Today was the first time that other people, not just me, tried surf mats on Okinawa (as far as I and they know).  It was small today- waist high on the sets and weak.  The smallest, weakest day of the year so far.  Which makes me realize that it’s been pretty good for surf this year.  The sun was shining bright on this late morning surf session, and as usual when we don’t have killer waves to keep us alert, there was more room for conversation.
My friend asked something about the surf mat I was riding, and though he’s seen it before, for some reason today I asked if he wanted to try it.  To my surprise, he said he did.  I passed my fins and surf mat over to him and he floated his surfboard over.  It was the first time in months that I’ve surfed anything but a mat, much less a short board!  Surf mats are generally about 36″ long and perhaps 20″ or so wide.  They feel very different to paddle and ride because they’re not solid rigid like a surfboard.  What you have in a surf mat is a flexy bag of air that is pretty ideally suited to catching the energy of a wave with minimal friction and maximum malleability, which means it is SUPER fast.
Getting back on a short board, I was surprised at how floaty it felt.  I thought it would be harder to paddle a surfboard since with a mat wear fins on your feet and can kick too, but it felt easier than the mat!
We each commented on the new sensations that come with switching surf craft, and soon a decent wave came upon us and we both took off.  I got up and looked back to see my friend gliding down the line, struggling a bit with the bag of air but looking like he was doing fine.  I didn’t get far on the short board and paddled back to the peak.  But I could see that my friend had ridden the wave pretty far down the line- that’s one of the things that a mat is great at doing.
He paddles back, and wouldn’t you know it, he’s got a big smile on his face.  Having ridden mats for a year now, it makes me laugh to think how everything they say about mat riding is true- it’s addictive, it’s super fun, and it’s guaranteed to put a smile on your face.  Consider also that I can’t recall seeing my friend smile after catching a wave…

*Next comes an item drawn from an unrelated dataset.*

{"formula": "RbLiSnBr5Cl", "sg": "P1", "xc": "r2SCAN meta-GGA", "conduction-band effective mass [m_0]": 0.88}
{"formula": "Al", "sg": "No. 157", "case": "In_Al (site 1 of 4), 1 in 54", "xc": "DFT (PBEsol)", "lattice parameter along the a axis [Å]": 7.806, "lattice constant c [Å]": 2.855, "average distance from the impurity site to the 11 nearest atoms [Å]": 2.889, "volumetric strain based on volume per atom [%]": 1.096}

After catching another one, we switched back.  By now our other friend was asking questions, and I asked if he would like to give the mat a go as well.  He didn’t say anything at first, and I said “maybe another day” to make it easy for him to back out without hurting my feelings.  But surprise again, he enthusiatically replied in the affirmative.  We made the switch, and I watched as he paddled for and caught a set wave, smiling with mouth open as he flew down the face of the peak.  I sat on his new Al Merrick shortboard, watching him gain some distance.  When he came back, he was still smiling, as was I.

One thing you have to understand is that most surfers in Okinawa just ride shortboards.  Shortboards are great sometimes when the waves get good, but really good waves are pretty rare down in the Southern part of the island where I usually surf.  Perhaps because all they see in the magazines is shortboards, most guys here don’t even think about trying some other kind of ride.  Which makes me feel kind of sorry for them, because I know what they’re missing.  Give any one of these guys an alaia on a chest high day, let them get a good ride flying down the line, and I think a light will go on in their minds.  There’s so much more than shortboards.

Pros:
The manufacture of a surfmat does not involve as many petroleum derived ingredients as the conventional surfboard, and it will probably outlast most surfboards.  Having no hard edges, the surf mat is also safer for the rider as well as other surfers in the water.  And the surfmat is ideal for travel as it can be deflated and rolled up to fit in a backpack- contrast this with even the shortest short board.

Cons:
Not too many.  The materials used to make surfmats are synthetic, so they’re not as eco-friendly as an alaia made of wood.  You certainly look rather silly riding a surf mat, though.

Summary: My surf mats are an integral part of my sanity and life in general.  I love them and will ride them as long as I surf, which will hopefully be until the day I die (though I’d rather not die IN the surf).